▸ TEXT BLOCK:
Williams subsequently requested the retroactive reduction in the base offense level for crack cocaine offenders and sought modification of his sentence under 18 U.S.C. § 3582(c)(2). When the defendant’s sentence was recalculated pursuant to the new crack guidelines, the recalculation memorandum reduced the total offense level from the 28 in the original calculation to 26, but found that the recalculation did not produce a lower guideline range due to defendant’s status as a career offender. Memorandum of Recalculation dated May 14, 2008 (Dist.Ct. R. 47). The district court subsequently denied the motion for modification in a brief order, stating that “Defendant received a ‘non-guideline’ sentence originally and the Court remains convinced it is an appropriate sentence.” Order dated Feb. 19, 2009 (Dist.Ct. R. 48).

The majority claims that “the district court sentenced [defendant] using the career offender guideline, rather than the crack cocaine guideline” and Williams, therefore, “would have been subject to the same sentencing range even if Amendment 706 existed at the time of his original sentence.... Accordingly, Williams’s sentence is not ‘based on a sentencing range that has subsequently been lowered by the Sentencing Commission.’ ” Maj. Op. at 1125 (citing to U.S.S.G. § 4B1.1, the career offender guideline). Citing language from the Third and Tenth Circuits, the majority concludes that the district court “lacked authority to reach the discretionary resentencing question.” Maj. Op. at 1126. Quoting from a Tenth Circuit opinion, United States v. Smartt, 129 F.3d 539, 541 (10th Cir.1997), the majority writes “Unless the basis for resentencing falls within one of the specific categories authorized by section 3582(c), the district court lack[s] jurisdiction to consider [the defendant’s] request.” Maj. Op. at 1125.

The majority ignores the fact that the defendant’s guideline range was reached by consulting a number of different sentencing guidelines and policy statements, but the actual sentence originally imposed was decided by the district court, in its discretion, after looking at the range arrived at through calculation and all the factors listed in Section 3553(a). The district court undertook this duty and arrived at a sentence that was within the guideline range. After receiving defendant’s request for modification, the district court requested a recalculation of the guideline range and then, in its discretion, decided *1128that the original sentence imposed should stand. The plain language of Section 3582(c) in no way prohibits such a reevaluation and, at the very least, it is ambiguous as to what the language “based on a sentencing range that has subsequently been lowered” refers when more than one guideline has come into play in arriving at the sentencing range.

To the extent that the majority relies on a policy statement or other language from the guidelines themselves, after United States v. Booker, 543 U.S. 220, 125 S.Ct. 738, 160 L.Ed.2d 621 (2005), all guideline provisions, including career offender status, are advisory and a sentence cannot be “driven by” a particular Guideline provision. Any interpretation of Section 3582(c) that permits the Sentencing Commission to mandate sentences must be rejected.2 Moreover, any interpretation that reads any consideration of the principles of section 3553(a) entirely out of the process, seems inconsistent with the statutory language.

▸ LIST OF TASKS:
(1) Answer these short questions about the opinion on Williams's request for a sentence modification.
(a) To what number did the recalculation memorandum reduce the total offense level, and what was it in the original calculation?
(b) From which Tenth Circuit opinion does the majority quote the sentence beginning "Unless the basis for resentencing"?
(c) According to the last paragraph of the text, what kind of interpretation of Section 3582(c) must be rejected?
(2) In one to three sentences, explain why, according to the opinion on Williams's request for a sentence modification, the recalculation under the new crack guidelines did not produce a lower guideline range.

▸ DATASET CONTENT:
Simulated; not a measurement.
{"formula": "Nb3Te4", "space_group": "C2/m", "property": "orbital make-up of the electronic states", "method": {"name": "r²SCAN, with Löwdin's projections of the states", "program": "our DFT code", "known_error": "In our tests on 61 crystals, our DFT code and VASP agreed within 0.05 eV on a centre and 1 point on a share nine times in ten, but another choice of orbitals often changes a share by 10 to 60% of itself, and typically moves a centre by 0.1 eV, or by 0.3 for an early metal's d and 0.7 for a metal's p."}, "notes": ["Our DFT code projects the states on free atoms' orbitals, made orthogonal by Löwdin's method, and our own script averages over energy, so counts and shares are approximate.", "A shell's centre is the mean energy of the middle 80% of its filled states, over all its element's atoms, and its marks are the means around their 10% and 90% points. Its count includes its share of the bonds, so a formally empty shell has one too.", "Energies are from the Fermi level, and states are counted down to −17 eV. A shell may have gaps between its marks, so its centre is a mean and needn't be a level. Weight in a distant band can pull a mark far out, and the centre too.", "Densities of states are of both spins, and are converged to about 5%, except beside narrow peaks and in dips. Those at the Fermi level are averaged over about 0.1 eV, so beside a steep edge they take in its tail.", "The rest of the states lies in shells that aren't named, such as most elements' outer s, or in no orbital, as between the atoms. Most metals' empty p shells aren't projected on, so their neighbours' counts and shares take in part of that weight.", "These states are calculated without spin–orbit coupling, which would split Te 5p.", "The remaining notes are on the crystal's structure and ground state.", "r²SCAN can give a metal moments that are too large, or that the real one lacks, and can choose the wrong order."], "caution": "The crystal's structure or ground state is in some doubt; see the notes after the results.", "structure": {"cell": {"a": 15.054, "b": 3.724, "c": 6.865, "beta": 115.15}, "sites": [["Nb", "2a", 0, 0, 0], ["Nb", "4i", 0.2549, 0, 0.3324], ["Te", "4i", 0.1019, 0, 0.4511], ["Te", "4i", 0.3589, 0, 0.0225]], "relaxed_in": "r²SCAN", "starting_structure": "a guess, made by putting other elements into a known structure and scaling its cell"}, "values": {"filled_shells": {"Nb 4d": {"electrons_per_atom": 4.3, "centre_eV": -2.36, "lower_mark_eV": -6.4, "upper_mark_eV": -0.5}, "Te 5s": {"electrons_per_atom": 1.7, "centre_eV": -11.93, "lower_mark_eV": -12.7, "upper_mark_eV": -9.2}, "Te 5p": {"electrons_per_atom": 4.2, "centre_eV": -3.66, "lower_mark_eV": -5.5, "upper_mark_eV": -1.7}}, "states_at_the_fermi_level_per_eV_per_atom": 0.16, "mean_states_per_eV_per_atom_in_ranges_from_the_fermi_level": {"−1.5 to 0 eV": 0.66, "−0.3 to 0 eV": 0.41, "0 to 0.3 eV": 0.28, "0 to 1.5 eV": 0.6}, "shares_at_the_fermi_level_percent": {"Nb 4d": 76, "Te 5p": 19, "Te 5s": 1, "the rest": 3}, "states_at_the_fermi_level_per_eV_per_atom_of_its_element": {"Nb 4d": 0.29, "Te 5s": 0.004, "Te 5p": 0.055}}, "ground_state": {"method": "r²SCAN", "program": "our DFT code", "energy_above_hull_meV_per_atom": 56, "magnetic_order": "antiferromagnetic"}, "notes_on_the_results": {"notes": ["Within 1.5 eV of the Fermi level the density of states, per eV and atom and averaged over about 0.1 eV, is highest (1.02) at −1.00 eV. It stays above half of that from −1.53 to −0.23 eV, which reaches beyond those 1.5 eV. Within 1.5 eV of the Fermi level it is lowest (0.16) at +0.05 eV.", "The remaining notes are on the crystal's structure and ground state.", "The crystal lies 56 meV per atom above another structure of this formula, a measured one (COD 2310663) in space group P6_3/m.", "A non-collinear magnetic order, of which none was calculated, is likely to be lower.", "In its magnetic order, a distortion shifts atoms by up to 0.05 Å, which is averaged out in the structure that is given.", "The ground state's bands, in r²SCAN, touch or overlap only slightly, and that functional can close a real gap."]}, "run_times": {"this_property": ["Our DFT code, r²SCAN single point with density of states (28 atoms, 80 k-points, 504-point k-mesh for the density of states, spin-polarised): 17 min on 16 vCPUs (AMD EPYC)."]}}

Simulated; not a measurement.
{"molecule": "pyrazine", "what": "The cross section and rate for the ionisation of pyrazine by electrons, with its polarisability, in the gas", "formula": "C4H4N2", "smiles": "c1cnccn1", "about": "Each species is calculated as one molecule in vacuum, in its lowest form found. Molecules are chosen to fill series, and some have never been made.", "series": ["The ions of aromatic heterocycles, in the gas"], "method": {"structure": "The lowest form found of the neutral, a singlet, from starts that the learned potential OrbMol-v2 proposed. It was relaxed in ωB97X-D3(BJ), in PySCF.", "cross_section": "The binary-encounter-Bethe (BEB) model of Kim and Rudd (Phys. Rev. A 50, 3954), a formula with no fitted constant, on the binding and kinetic energies of Hartree–Fock orbitals from PySCF 2.15.1. Those are in def2-TZVP. The highest level is moved to ωB97M-V's vertical ionisation energy, and the others keep Hartree–Fock's, which are often too deep. The rates depend strongly on those levels, so they're rougher than the peak. It's the total over all the ions that a collision gives, but leaves out excitation followed by autoionisation.", "dipole_and_polarisability": "ωB97M-V without its VV10 term, in PySCF, with all electrons in x2c-TZVPPall and diffuse functions. The polarisability is the electronic part alone, from the dipole in small static fields."}, "checks_against_measurements": ["On 21 measured peak cross sections of main-group molecules (organics, etchants and a few radicals), BEB is off by a mean of 1.41 Å² (15.7%), which passes the limit of 20% that was set beforehand, as do its trends. Its mean signed error is -9.7%, and its largest is 3.71 Å². Its differences between related molecules are 37% off, and 21 of the 22 that are clearly not zero have the right sign.", "The rates, and the cross sections away from the peak, aren't checked.", "On 16 measured polarisabilities (of hydrides, halides, three metallocenes and OsO4), ωB97M-V is off by a mean of 0.31 Å³ (3.6%), which passes the limit of 6% that was set beforehand, as do its trends. Its mean signed error is -2.2%, and its largest is 0.93 Å³. Its differences between related molecules are 11% off, and 23 of the 23 that are clearly not zero have the right sign."], "vertical_ionisation_energy_eV": {"ωB97M-V": 9.86, "PBE0-D3(BJ)": 9.5, "r²SCAN-D4": 9.18, "B2GP-PLYP-D3(BJ)": 9.43, "CCSD(T)": 9.68}, "Hartree–Fock_orbitals_[binding_eV,kinetic_eV,electrons]": [[9.8, 29.1, 2, "moved to the ionisation energy"], [11.2, 50.2, 2], [11.9, 37.3, 2], [13.6, 52.0, 2], [15.0, 40.5, 2], [15.7, 29.0, 2], [16.6, 33.7, 2], [18.4, 34.3, 2], [19.3, 45.9, 2], [19.8, 30.4, 2], [24.4, 45.8, 4], [28.7, 44.9, 2], [33.3, 56.0, 2], [35.7, 48.2, 2], [307.0, 435.9, 8], [424.3, 602.0, 4]], "BEB_cross_section_Å²": {"10 eV": 0.02, "12 eV": 0.38, "15 eV": 1.33, "20 eV": 3.32, "30 eV": 6.73, "50 eV": 9.91, "70 eV": 10.8, "100 eV": 10.7, "200 eV": 8.75, "500 eV": 5.24, "1000 eV": 3.2}, "its_peak": {"eV": 81, "Å²": 10.9}, "BEB_rate_coefficient_for_Maxwellian_electrons_m³_per_s": {"kT = 2 eV": {"value": 2.2e-16, "with_the_methods'_highest_and_lowest_ionisation_energies": [2.2e-16, 3e-16]}, "kT = 3 eV": {"value": 1.8e-15, "with_the_methods'_highest_and_lowest_ionisation_energies": [1.8e-15, 2.2e-15]}, "kT = 5 eV": {"value": 1.2e-14, "with_the_methods'_highest_and_lowest_ionisation_energies": [1.2e-14, 1.4e-14]}, "kT = 10 eV": {"value": 6.8e-14, "with_the_methods'_highest_and_lowest_ionisation_energies": [6.8e-14, 7.2e-14]}}, "in_ωB97M-V": {"dipole_moment_D": 0.0, "mean_polarisability_Å³": 8.73}, "atoms_in_ωB97X-D3(BJ)_Å": "C 0.000 0.000 0.000; C -0.088 -1.366 -0.246; N -1.241 -2.023 -0.165; C -2.305 -1.297 0.166; C -2.217 0.069 0.412; N -1.063 0.727 0.332; H 0.952 0.518 -0.072; H 0.793 -1.941 -0.514; H -3.257 -1.815 0.239; H -3.098 0.644 0.680", "run_times": ["ωB97X-D3(BJ) relaxations of a neutral species, with its vibrations, and its single points in four functionals and with spin–orbit coupling, and its ions at that structure, its Hartree–Fock orbitals and its dipole in small fields, in PySCF (10 atoms): 648 s on 4 vCPUs (AMD EPYC)."]}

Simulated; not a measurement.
{"formula": "HfTiMoO6", "space_group": "P4_2nm", "property": "phonon spectrum", "method": {"name": "harmonic phonons by finite displacements in r²SCAN+U", "program": "Our DFT code for the forces and phonopy 4.13 for the interpolation, with our own scripts for the force constants and sums", "known_error": "In our tests of r²SCAN, 11 of 136 crystals with a measured structure had an imaginary mode, and in 7 crystals whose lowest mode was at 20i to 73i cm⁻¹, VASP's lay within 9 cm⁻¹ of it."}, "notes": ["The force constants are from frozen waves at 8 distinct wavevectors, on a superlattice that is at least 9 Å across.", "Its magnetic state has less symmetry than its space group, as has any distortion that comes with it, which can split modes, and where it makes two kinds of one named point, the softer is listed.", "The LO–TO splitting is from Born charges and ε∞ found by perturbation theory in our DFT code with PBEsol+U, on the crystal as relaxed in PBEsol+U, with a U of 4.38 eV on Mo, so the longitudinal modes and the highest frequency are less sure than the rest.", "The zone's boundary is listed only where a wave doubles the cell.", "The dispersion's lines are in the reciprocal axes of the conventional cell, and run from Γ up to the wave that doubles the primitive cell. A point with * is interpolated, which is least sure for the lowest branches, and can make a real mode imaginary. At ζ = 0 the longitudinal modes have their shift for that direction. On a superlattice under 10 Å across, a low mode with * can be off by half or more, as one was in our test of HfVGe. The moments make some equivalent directions unlike. Each line is only one of those, and its indices don't say which.", "A negative frequency is an imaginary one.", "The values leave out spin–orbit coupling.", "The remaining notes are on the crystal's structure and ground state.", "The gap in r²SCAN+U may be too narrow, but a U on Mo or W can also open a gap in a crystal that is really a metal.", "r²SCAN+U can choose the wrong magnetic order, or give one to a crystal that really has none."], "caution": "Some of these results are doubtful; see the notes after them.", "structure": {"cell": {"a": 4.709, "c": 9.355}, "sites": [["Hf", "2a", 0, 0, 0], ["Ti", "2a", 0, 0, 0.3373], ["Mo", "2a", 0, 0, 0.6691], ["O", "4c", 0.1905, 0.1905, 0.4957], ["O", "4c", 0.1978, 0.1978, 0.1741], ["O", "4c", 0.2056, 0.2056, 0.8325]], "relaxed_in": "r²SCAN+U (U = 1.4 eV on Ti and 2.7 eV on Mo)", "starting_structure": "a calculated one from the Alexandria database"}, "values": {"has_imaginary_modes": null, "most_imaginary_frequency_cm-1": null, "most_imaginary_at": null, "highest_frequency_cm-1": null, "optical_frequencies_at_gamma_cm-1": null, "frequencies_at_zone_boundary_cm-1": null, "dispersion_cm-1": null, "density_of_states": null, "mean_frequency_cm-1": null, "zero_point_energy_meV_per_atom": null, "vibrational_entropy_J_per_K_mol_atoms": null, "isochoric_heat_capacity_J_per_K_mol_atoms": null}, "ground_state": {"method": "r²SCAN+U", "program": "our DFT code", "energy_above_hull_meV_per_atom": 57, "magnetic_order": "antiferromagnetic"}, "notes_on_the_results": {"notes": ["There are imaginary modes at 8 of the 8 wavevectors that were calculated. The lowest calculated mode is 1254i cm⁻¹ at Γ. It has 89% of its kinetic energy on O and 10% on Ti. O moves furthest. So the crystal, as calculated, would distort at 0 K. But the noise in the force constants is put at 1.54 eV/Å², far above the usual. With a Hubbard U that can mean that the slightest shifts rearrange the electrons, so that the forces aren't proportional to them. The size of that frequency then means little.", "The optical frequencies at Γ are without the shift of the longitudinal modes, which takes none above the highest.", "The sums over the modes don't count as values, since they need every mode to be real. With every imaginary mode, which is 4.9% of all, taken as a real one of the same size, the sums over the zone give a mean frequency of 383 cm⁻¹, a zero-point energy of 71.3 meV per atom, and at 298 K an entropy of 18.1 and a heat capacity of 18.5 J/(K·mol of atoms). The lowest gap in the spectrum runs from 608 to 657 cm⁻¹.", "With a Hubbard U, so large an imaginary mode, beside unusually noisy force constants, probably means that the electrons' calculated state is itself unstable, or nearly so, to an order of charges or orbitals that its cell or symmetry leaves out. It then doesn't show that the real crystal distorts. So none of its frequencies counts as a value.", "The forces are those of its calculated antiferromagnetic order at 0 K."]}, "run_times": {"this_property": ["Our DFT code, r²SCAN+U single point, 245 runs (spin-polarised): from 77 s (36 atoms, 64 k-points) to 14 min (72 atoms, 32 k-points) on 16 vCPUs, summing to 24 h.", "Our DFT code, PBEsol+U single point, 4 runs (36 atoms, 24 k-points, spin-polarised): 43 to 64 s each on 4 vCPUs (Intel Xeon), summing to 3.5 min.", "Our DFT code, PBEsol+U single point (36 atoms, 90 k-points, spin-polarised): 33 s on 16 vCPUs (AMD EPYC).", "Our DFT code, PBEsol+U search for the lowest filling of the orbitals (36 atoms, 12 k-points, spin-polarised, light settings): 3.8 min on 16 vCPUs (Intel Xeon).", "Our DFT code, PBEsol+U search for the lowest filling of the orbitals (36 atoms, 6 k-points, spin-polarised, light settings): 2.7 min on 4 vCPUs (Intel Xeon).", "Our DFT code, PBEsol+U relaxation, 2 runs (36 atoms, 24 k-points, spin-polarised): 24 s (3 steps) and 76 s (13 steps) on 16 vCPUs (Intel Xeon).", "Our DFT code, PBEsol+U single point with band energies, 2 runs (36 atoms, 90 k-points, spin-polarised): 41 s (bands at 36 k-points) and 2.1 min (bands at 67 k-points) on 16 vCPUs.", "Our DFT code, PBEsol+U DFPT permittivity and Born charges with their ground state (36 atoms, 60 k-points, further k-points of its own for the field's response, spin-polarised): 8.7 min on 16 vCPUs (Intel Xeon).", "phonopy, phonon spectrum and thermal properties from given force constants (18 atoms): 5 s on 4 vCPUs (AMD EPYC).", "phonopy, phonon density of states from given force constants (18 atoms): 2 s on 4 vCPUs (AMD EPYC).", "phonopy, phonon dispersion from given force constants (18 atoms): 2 s on 4 vCPUs (AMD EPYC).", "Together these used 389 vCPU-hours."]}}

▸ TASK SOLUTIONS:
(1)
(a) It was reduced to 26, from 28 in the original calculation.
(b) The majority quotes from United States v. Smartt, 129 F.3d 539, 541 (10th Cir.1997).
(c) Any interpretation that permits the Sentencing Commission to mandate sentences must be rejected.

(2) The recalculation memorandum found that the guideline range was not lowered because of the defendant's status as a career offender. This was so even though the total offense level went down from 28 to 26.